The real answer is the set of $n\times n$ matrices forms a Banach algebra - that is, a Banach space with a multiplication that distributes the right way. In the reals, the multiplication is the same as scaling, so the distinction doesn't matter and we don't think about it. But with matrices, scaling and multiplying matrices is different. The point is that there is no miracle. Rather, the argument you gave only uses tools from Banach algebras (notably, you didn't use commutativity). So it generalizes nicely.

This kind of trick is used all the time to great effect. One classic example is proving that when $\|A\|<1$ there is an inverse of $1-A$. One takes the argument about geometric series from real analysis, checks that everything works in a Banach algebra, and then you're done.


Think about how you derive the finite version of the geometric series formula for scalars. You write:

$$x \sum_{n=0}^N x^n = \sum_{n=1}^{N+1} x^n = \sum_{n=0}^N x^n + x^{N+1} - 1.$$

This can be written as $xS=S+x^{N+1}-1$. So you move the $S$ over, and you get $(x-1)S=x^{N+1}-1$. Thus $S=(x-1)^{-1}(x^{N+1}-1)$.

There is only one point in this calculation where you needed to be careful about commutativity of multiplication, and that is in the step where you multiply both sides by $(x-1)^{-1}$. In the above I was careful to write this on the left, because $xS$ originally multiplied $x$ and $S$ with $x$ on the left.
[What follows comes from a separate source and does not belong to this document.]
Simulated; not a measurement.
{"formula": "Na4CoBr6", "space_group": "Cc", "property": "magnetic ground state among collinear orders", "method": {"name": "r²SCAN+U+rVV10 (U = 2.3 eV on Co)", "program": "dft", "known_error": "On oxides and halides with a U in our tests, it told rightly whether a magnet has a net moment or is an antiferromagnet in 158 of 184, missed measured ordered moments by 0.3 μB on average, and gave an order to 10 of 11 that really have none. Its competing phases and elements may have used any of our builds. Put on one zero, their energies agreed within 0.13 meV per atom in nine of ten, but about one magnetic run in fifty ended in another state."}, "notes": ["The moments are spins alone, and a site's is that within a sphere whose radius is about 0.4 of its atom's shortest bond.", "A label such as Br1 counts that element's sites, in the structure's order.", "In our tests on five chlorides and bromides, the gap in r²SCAN with a U was up to 1.5 eV too narrow."], "caution": "Some of these results are doubtful; see the notes after them.", "structure": {"cell": {"a": 13.425, "b": 7.606, "c": 13.87, "beta": 110.24}, "sites": [["Na", "4a", 0, 0.1093, 0], ["Na", "4a", 0.1285, 0.3149, 0.335], ["Na", "4a", 0.2874, 0.3223, 0.6859], ["Na", "4a", 0.3482, 0.1264, 0.0027], ["Co", "4a", 0.0522, 0.2297, 0.7423], ["Br", "4a", 0.08, 0.4846, 0.6481], ["Br", "4a", 0.1499, 0.0075, 0.2011], ["Br", "4a", 0.1379, 0.304, 0.9215], ["Br", "4a", 0.3112, 0.2337, 0.4995], ["Br", "4a", 0.3647, 0.3123, 0.189], ["Br", "4a", 0.4491, 0.2944, 0.8815]], "relaxed_in": "r²SCAN+U+rVV10 (U = 2.3 eV on Co)", "starting_structure": "a calculated one from the Alexandria database"}, "values": {"magnetic_order": "antiferromagnetic", "kind_of_order_is_decided_in_this_method": true, "net_moment_μB_per_formula_unit": 0.0, "site_moments_μB": {"Co": [2.59, -2.59], "Br1": [0.04, -0.04], "Br2": [0.04, -0.04], "Br3": [0.04, -0.04], "Br5": [0.04, -0.04]}, "list_of_orders": [{"order": "the ground state's order (spins opposed in all of the Co–Co pairs at 7.61 Å, half at 7.72 Å and none at 7.77 Å)", "energy_meV_per_magnetic_atom": -1.7}, {"order": "spins opposed in none of the Co–Co pairs at 7.61 Å, all at 7.72 Å and all at 7.77 Å", "energy_meV_per_magnetic_atom": -1.7}, {"order": "spins opposed in none of the Co–Co pairs at 7.61 Å, all at 7.72 Å and half at 7.77 Å", "energy_meV_per_magnetic_atom": -1.6}, {"order": "spins opposed in all of the Co–Co pairs at 7.61 Å, none at 7.72 Å and half at 7.77 Å", "energy_meV_per_magnetic_atom": -1.6}, {"order": "parallel spins", "energy_meV_per_magnetic_atom": 0}]}, "ground_state": {"method": "r²SCAN+U+rVV10", "program": "dft", "energy_above_hull_meV_per_atom": 76}, "notes_on_the_results": {"notes": ["By their coarse meshes of k-points, the list's energies can be several meV off.", "The crystal's relaxation moved far from the starting structure.", "Spins are opposed in all of the Co–Co pairs at 7.61 Å and in half at 7.72 Å. The spins form (110) layers 3.0 to 3.5 Å apart, two up and two down. With its spins parallel, the net moment is 3.00 μB per formula unit, which counts the spin outside the spheres too. The spins lie 7.6 Å or more apart and hardly couple, so they would be paramagnetic at all but the lowest temperatures.", "This is the lowest state found from 11 collinear starts. The list's distances and energies, per Co, are from rougher runs with fewer k-points, on the structure relaxed from parallel spins. With the full k-points, and relaxed only where that promised a gain, this state lies 1.7 meV per Co below parallel spins. Relaxing this order promised next to no gain, so its structure is the one to which the parallel start relaxed. The list leaves out further states, from −1.5 up.", "The electrons with a U may settle in several states, and this is the lowest that a search found in this cell."]}}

Thus, provided we do this one multiplication step on the left, everything we did works when $x$ is a member of any ring with identity such that $x-1$ has a multiplicative inverse.

As a result, if $A-I$ is invertible, then

$$\sum_{n=0}^N A^n = (A-I)^{-1}(A^{N+1}-I).$$

Moreover, if $\| A \| < 1$ (in any operator norm), then the $A^{N+1}$ term decays as $N \to \infty$. As a result, the partial sums are Cauchy, and so if the ring in question is also complete with respect to this norm, you obtain

$$\sum_{n=0}^\infty A^n = (I-A)^{-1}.$$

In particular, in this situation we recover the converse: if $\| A \| < 1$ then $I-A$ is invertible.


The matrices commute. The rest is "functional calculus" (also called operator calculus) applied to A.

Think for example of how the calculation would look in a simultaneous eigenbasis for A and B. When the matrices commute there is a basis in which both are diagonal (or both in Jordan normal form). Then your operations are valid if they are valid when applied to each eigenvalue considered as a number.